== TASK BRIEF ==
From the line with "magnetization M: 0.22 μB/atom" through the line with "AM05 results", inclusive, return each line of the data below exactly and leave the rest out.

== INFORMATION ==
Segment Open
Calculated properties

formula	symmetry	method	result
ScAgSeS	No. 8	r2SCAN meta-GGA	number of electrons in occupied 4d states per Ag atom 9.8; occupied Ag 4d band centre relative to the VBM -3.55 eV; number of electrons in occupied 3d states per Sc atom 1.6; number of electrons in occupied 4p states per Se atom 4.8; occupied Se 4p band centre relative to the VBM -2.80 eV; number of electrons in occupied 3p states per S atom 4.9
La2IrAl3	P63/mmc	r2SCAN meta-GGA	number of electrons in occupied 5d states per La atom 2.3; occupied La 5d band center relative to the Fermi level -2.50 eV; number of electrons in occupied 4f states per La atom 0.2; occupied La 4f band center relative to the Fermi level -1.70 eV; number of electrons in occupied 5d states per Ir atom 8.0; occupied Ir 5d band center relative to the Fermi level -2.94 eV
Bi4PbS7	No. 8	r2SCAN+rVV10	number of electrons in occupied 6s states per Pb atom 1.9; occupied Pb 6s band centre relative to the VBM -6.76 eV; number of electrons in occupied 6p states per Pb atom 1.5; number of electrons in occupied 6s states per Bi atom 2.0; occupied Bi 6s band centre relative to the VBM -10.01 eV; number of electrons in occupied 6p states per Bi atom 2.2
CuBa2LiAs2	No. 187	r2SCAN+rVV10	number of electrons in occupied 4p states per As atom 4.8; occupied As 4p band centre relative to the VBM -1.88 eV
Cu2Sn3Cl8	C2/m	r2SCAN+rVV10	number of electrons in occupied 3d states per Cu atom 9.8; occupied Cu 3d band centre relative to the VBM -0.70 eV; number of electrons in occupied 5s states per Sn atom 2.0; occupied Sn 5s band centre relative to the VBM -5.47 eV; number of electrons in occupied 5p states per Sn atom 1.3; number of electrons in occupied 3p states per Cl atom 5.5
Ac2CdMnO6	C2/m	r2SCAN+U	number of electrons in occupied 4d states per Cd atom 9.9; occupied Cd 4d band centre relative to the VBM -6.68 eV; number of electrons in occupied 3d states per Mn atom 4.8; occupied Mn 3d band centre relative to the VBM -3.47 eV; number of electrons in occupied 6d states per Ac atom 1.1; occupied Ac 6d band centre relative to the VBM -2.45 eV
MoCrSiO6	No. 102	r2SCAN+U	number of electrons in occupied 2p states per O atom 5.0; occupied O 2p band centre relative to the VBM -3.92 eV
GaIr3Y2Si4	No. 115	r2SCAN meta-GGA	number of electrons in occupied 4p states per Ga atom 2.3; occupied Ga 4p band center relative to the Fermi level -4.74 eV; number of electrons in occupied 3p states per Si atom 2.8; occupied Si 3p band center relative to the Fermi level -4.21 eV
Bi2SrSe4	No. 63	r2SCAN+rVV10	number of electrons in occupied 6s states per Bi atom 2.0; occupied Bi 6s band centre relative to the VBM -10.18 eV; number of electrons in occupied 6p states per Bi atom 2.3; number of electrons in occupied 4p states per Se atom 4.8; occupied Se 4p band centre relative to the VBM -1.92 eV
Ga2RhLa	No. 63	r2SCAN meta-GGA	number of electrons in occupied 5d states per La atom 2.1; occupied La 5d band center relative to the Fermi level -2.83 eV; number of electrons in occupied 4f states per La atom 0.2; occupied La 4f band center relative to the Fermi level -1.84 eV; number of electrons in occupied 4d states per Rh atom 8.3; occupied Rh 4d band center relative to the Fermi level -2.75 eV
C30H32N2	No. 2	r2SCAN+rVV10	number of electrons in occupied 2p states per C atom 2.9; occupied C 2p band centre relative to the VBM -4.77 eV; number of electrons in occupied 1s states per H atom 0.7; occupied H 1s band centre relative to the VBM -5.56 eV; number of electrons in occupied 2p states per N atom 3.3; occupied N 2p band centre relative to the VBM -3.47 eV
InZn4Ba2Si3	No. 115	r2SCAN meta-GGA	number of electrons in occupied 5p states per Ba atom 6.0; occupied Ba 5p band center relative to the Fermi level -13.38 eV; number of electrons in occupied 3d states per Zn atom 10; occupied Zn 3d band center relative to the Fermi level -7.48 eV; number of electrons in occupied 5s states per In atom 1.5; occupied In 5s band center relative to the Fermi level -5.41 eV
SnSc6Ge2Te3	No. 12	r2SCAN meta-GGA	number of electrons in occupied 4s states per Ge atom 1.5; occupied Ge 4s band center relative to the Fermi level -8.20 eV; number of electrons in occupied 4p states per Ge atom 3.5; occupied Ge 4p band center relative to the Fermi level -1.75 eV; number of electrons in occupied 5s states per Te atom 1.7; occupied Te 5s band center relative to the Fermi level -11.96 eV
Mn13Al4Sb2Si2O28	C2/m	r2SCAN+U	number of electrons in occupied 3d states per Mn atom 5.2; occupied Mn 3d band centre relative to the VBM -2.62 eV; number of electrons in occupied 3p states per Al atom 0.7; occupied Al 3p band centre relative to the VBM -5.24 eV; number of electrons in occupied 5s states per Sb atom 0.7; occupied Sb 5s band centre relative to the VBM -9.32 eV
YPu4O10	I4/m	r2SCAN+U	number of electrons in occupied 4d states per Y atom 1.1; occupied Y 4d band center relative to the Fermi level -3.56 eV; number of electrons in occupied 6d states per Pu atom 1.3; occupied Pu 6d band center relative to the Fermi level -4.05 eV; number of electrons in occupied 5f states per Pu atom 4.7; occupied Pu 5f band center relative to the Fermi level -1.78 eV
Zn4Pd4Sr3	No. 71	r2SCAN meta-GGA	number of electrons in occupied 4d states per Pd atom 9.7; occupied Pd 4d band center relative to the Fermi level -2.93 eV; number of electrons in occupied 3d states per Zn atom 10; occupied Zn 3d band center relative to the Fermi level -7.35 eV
Segment Closed
Segment Open
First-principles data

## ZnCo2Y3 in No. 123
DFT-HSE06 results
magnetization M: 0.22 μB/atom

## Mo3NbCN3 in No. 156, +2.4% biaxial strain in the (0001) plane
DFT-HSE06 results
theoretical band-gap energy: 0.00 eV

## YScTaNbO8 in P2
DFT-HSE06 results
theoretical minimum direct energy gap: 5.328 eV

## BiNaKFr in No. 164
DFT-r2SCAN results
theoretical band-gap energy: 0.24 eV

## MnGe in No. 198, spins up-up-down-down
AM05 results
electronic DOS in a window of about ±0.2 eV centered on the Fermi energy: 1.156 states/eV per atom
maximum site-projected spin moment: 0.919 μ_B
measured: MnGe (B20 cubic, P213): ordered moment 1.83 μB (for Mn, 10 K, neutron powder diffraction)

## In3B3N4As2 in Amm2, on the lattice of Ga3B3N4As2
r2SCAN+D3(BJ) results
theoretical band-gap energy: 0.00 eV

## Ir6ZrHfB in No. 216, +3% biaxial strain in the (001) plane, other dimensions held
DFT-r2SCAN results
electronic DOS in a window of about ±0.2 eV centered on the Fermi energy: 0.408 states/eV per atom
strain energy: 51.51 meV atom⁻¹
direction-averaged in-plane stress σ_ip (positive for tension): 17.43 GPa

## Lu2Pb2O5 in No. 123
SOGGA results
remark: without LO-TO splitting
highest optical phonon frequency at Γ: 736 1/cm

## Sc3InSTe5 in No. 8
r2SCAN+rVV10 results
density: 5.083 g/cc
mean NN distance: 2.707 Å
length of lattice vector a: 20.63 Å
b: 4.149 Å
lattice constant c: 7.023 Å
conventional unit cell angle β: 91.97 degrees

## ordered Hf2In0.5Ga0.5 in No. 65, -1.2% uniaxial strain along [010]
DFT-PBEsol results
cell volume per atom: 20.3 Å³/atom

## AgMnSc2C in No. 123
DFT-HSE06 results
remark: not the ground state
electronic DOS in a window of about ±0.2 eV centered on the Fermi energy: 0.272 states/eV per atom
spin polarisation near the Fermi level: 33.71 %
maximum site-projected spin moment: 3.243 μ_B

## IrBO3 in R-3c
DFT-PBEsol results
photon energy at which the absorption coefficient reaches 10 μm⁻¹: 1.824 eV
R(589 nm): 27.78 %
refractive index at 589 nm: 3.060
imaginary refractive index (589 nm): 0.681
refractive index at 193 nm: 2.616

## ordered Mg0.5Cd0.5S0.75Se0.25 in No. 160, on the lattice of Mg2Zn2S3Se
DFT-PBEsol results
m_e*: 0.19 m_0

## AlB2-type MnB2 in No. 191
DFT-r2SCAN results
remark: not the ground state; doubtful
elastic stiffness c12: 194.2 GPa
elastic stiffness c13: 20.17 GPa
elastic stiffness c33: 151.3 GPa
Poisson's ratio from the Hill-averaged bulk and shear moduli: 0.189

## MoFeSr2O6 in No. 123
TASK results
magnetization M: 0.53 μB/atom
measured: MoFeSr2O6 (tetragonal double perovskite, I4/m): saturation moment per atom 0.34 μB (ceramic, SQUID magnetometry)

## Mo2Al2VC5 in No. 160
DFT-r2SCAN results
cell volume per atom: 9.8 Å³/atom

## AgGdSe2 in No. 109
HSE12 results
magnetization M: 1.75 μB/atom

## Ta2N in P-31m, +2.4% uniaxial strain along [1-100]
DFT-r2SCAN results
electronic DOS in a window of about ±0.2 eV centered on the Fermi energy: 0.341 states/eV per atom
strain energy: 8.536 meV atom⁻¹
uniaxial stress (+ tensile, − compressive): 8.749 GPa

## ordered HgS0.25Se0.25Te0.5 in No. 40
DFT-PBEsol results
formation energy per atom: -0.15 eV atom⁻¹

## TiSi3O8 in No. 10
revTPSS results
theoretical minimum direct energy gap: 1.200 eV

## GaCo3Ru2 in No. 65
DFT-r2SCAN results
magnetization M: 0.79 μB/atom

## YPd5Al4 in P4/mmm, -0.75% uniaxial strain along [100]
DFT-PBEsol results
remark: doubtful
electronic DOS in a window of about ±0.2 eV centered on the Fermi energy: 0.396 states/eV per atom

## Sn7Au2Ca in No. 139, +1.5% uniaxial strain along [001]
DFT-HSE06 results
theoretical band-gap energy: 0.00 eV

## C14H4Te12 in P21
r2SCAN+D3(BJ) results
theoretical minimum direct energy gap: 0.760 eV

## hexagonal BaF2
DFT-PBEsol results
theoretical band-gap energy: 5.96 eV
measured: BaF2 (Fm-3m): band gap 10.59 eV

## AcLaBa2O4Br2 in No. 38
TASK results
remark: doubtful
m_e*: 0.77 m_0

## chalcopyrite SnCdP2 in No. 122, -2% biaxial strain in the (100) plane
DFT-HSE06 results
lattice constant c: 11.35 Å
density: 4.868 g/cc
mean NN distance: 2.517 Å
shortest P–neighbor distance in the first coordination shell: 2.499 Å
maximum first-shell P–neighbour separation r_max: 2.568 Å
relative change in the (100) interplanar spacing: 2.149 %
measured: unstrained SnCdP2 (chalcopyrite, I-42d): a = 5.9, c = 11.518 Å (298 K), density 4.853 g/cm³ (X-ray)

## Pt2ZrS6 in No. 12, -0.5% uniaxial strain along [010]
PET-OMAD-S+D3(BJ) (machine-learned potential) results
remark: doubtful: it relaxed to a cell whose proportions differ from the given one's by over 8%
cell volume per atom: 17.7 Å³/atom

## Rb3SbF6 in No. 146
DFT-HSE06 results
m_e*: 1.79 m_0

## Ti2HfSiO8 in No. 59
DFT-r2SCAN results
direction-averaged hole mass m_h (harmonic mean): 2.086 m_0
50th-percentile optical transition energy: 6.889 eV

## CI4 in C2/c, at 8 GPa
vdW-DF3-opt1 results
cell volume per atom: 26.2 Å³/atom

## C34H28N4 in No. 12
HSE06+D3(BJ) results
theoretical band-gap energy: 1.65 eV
Segment Closed
Segment Open
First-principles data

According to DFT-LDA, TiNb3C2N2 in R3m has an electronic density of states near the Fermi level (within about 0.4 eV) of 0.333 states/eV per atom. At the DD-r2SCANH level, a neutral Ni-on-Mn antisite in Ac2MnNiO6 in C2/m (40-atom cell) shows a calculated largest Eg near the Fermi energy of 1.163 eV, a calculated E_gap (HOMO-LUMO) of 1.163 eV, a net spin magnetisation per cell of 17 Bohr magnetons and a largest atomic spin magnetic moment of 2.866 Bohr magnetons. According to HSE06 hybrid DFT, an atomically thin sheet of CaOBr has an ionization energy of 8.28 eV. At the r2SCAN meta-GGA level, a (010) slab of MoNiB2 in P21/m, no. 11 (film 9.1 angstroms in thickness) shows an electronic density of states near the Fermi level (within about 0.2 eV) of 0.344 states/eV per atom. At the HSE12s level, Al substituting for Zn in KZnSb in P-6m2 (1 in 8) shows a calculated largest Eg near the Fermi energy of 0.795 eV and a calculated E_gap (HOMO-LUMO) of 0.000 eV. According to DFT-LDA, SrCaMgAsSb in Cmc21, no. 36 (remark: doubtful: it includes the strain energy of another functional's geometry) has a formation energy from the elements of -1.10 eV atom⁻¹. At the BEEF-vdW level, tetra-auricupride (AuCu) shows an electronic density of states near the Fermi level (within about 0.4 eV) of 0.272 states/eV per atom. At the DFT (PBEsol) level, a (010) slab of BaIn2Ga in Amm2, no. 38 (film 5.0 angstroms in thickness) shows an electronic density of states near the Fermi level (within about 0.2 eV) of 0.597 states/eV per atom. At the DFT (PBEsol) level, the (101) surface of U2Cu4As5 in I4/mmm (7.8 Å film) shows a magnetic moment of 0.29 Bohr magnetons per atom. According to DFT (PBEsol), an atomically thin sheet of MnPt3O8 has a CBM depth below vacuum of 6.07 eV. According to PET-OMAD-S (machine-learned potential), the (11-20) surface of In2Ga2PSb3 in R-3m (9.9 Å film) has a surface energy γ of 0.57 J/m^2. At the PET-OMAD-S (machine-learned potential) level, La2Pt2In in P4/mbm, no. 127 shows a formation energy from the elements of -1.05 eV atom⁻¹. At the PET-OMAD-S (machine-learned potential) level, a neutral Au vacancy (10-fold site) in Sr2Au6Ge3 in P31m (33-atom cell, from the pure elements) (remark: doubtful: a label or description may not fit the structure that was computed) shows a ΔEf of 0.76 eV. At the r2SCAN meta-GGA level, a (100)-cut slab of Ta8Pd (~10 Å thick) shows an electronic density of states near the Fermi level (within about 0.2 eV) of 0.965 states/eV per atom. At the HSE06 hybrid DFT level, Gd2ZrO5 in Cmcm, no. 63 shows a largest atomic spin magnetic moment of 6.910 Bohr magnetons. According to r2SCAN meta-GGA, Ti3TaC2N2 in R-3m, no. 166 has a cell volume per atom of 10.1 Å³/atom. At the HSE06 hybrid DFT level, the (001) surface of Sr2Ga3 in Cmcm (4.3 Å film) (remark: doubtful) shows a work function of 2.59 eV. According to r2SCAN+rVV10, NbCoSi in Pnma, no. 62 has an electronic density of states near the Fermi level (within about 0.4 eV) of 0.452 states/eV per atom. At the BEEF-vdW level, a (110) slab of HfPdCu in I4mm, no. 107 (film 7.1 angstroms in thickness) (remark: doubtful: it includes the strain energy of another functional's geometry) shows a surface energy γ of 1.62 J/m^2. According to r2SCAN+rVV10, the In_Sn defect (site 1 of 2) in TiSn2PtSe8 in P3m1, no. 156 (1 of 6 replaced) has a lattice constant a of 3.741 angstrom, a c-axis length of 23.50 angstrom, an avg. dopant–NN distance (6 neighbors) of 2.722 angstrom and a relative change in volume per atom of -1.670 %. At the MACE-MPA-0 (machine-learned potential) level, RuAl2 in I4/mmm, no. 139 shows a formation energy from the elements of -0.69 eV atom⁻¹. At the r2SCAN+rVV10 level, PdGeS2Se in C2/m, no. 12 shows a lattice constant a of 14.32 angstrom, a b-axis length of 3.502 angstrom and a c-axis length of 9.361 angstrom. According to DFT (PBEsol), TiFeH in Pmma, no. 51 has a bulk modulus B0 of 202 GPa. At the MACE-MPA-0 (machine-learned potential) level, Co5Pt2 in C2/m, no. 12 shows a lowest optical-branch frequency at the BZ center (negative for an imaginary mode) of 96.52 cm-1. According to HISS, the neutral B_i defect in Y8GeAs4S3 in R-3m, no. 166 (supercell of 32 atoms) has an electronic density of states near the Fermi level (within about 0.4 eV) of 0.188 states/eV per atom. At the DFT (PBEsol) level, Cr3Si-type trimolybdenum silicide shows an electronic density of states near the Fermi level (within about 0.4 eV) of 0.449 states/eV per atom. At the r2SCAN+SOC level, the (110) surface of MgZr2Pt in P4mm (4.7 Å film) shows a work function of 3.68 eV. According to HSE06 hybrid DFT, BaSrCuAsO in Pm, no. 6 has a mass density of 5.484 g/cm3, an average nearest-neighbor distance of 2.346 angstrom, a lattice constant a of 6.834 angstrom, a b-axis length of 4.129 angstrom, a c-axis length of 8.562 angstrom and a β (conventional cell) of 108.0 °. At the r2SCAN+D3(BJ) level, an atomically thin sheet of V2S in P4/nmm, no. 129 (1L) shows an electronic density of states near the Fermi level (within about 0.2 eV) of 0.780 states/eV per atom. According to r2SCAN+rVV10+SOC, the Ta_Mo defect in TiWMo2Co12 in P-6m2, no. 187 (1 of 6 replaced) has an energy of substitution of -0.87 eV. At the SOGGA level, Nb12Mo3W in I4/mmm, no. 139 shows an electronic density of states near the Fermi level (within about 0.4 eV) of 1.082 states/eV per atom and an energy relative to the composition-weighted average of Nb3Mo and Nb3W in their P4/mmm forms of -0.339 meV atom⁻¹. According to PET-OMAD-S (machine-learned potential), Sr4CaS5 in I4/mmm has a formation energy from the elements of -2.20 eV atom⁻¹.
Segment Closed
== RESULT BELOW ==
magnetization M: 0.22 μB/atom

## Mo3NbCN3 in No. 156, +2.4% biaxial strain in the (0001) plane
DFT-HSE06 results
theoretical band-gap energy: 0.00 eV

## YScTaNbO8 in P2
DFT-HSE06 results
theoretical minimum direct energy gap: 5.328 eV

## BiNaKFr in No. 164
DFT-r2SCAN results
theoretical band-gap energy: 0.24 eV

## MnGe in No. 198, spins up-up-down-down
AM05 results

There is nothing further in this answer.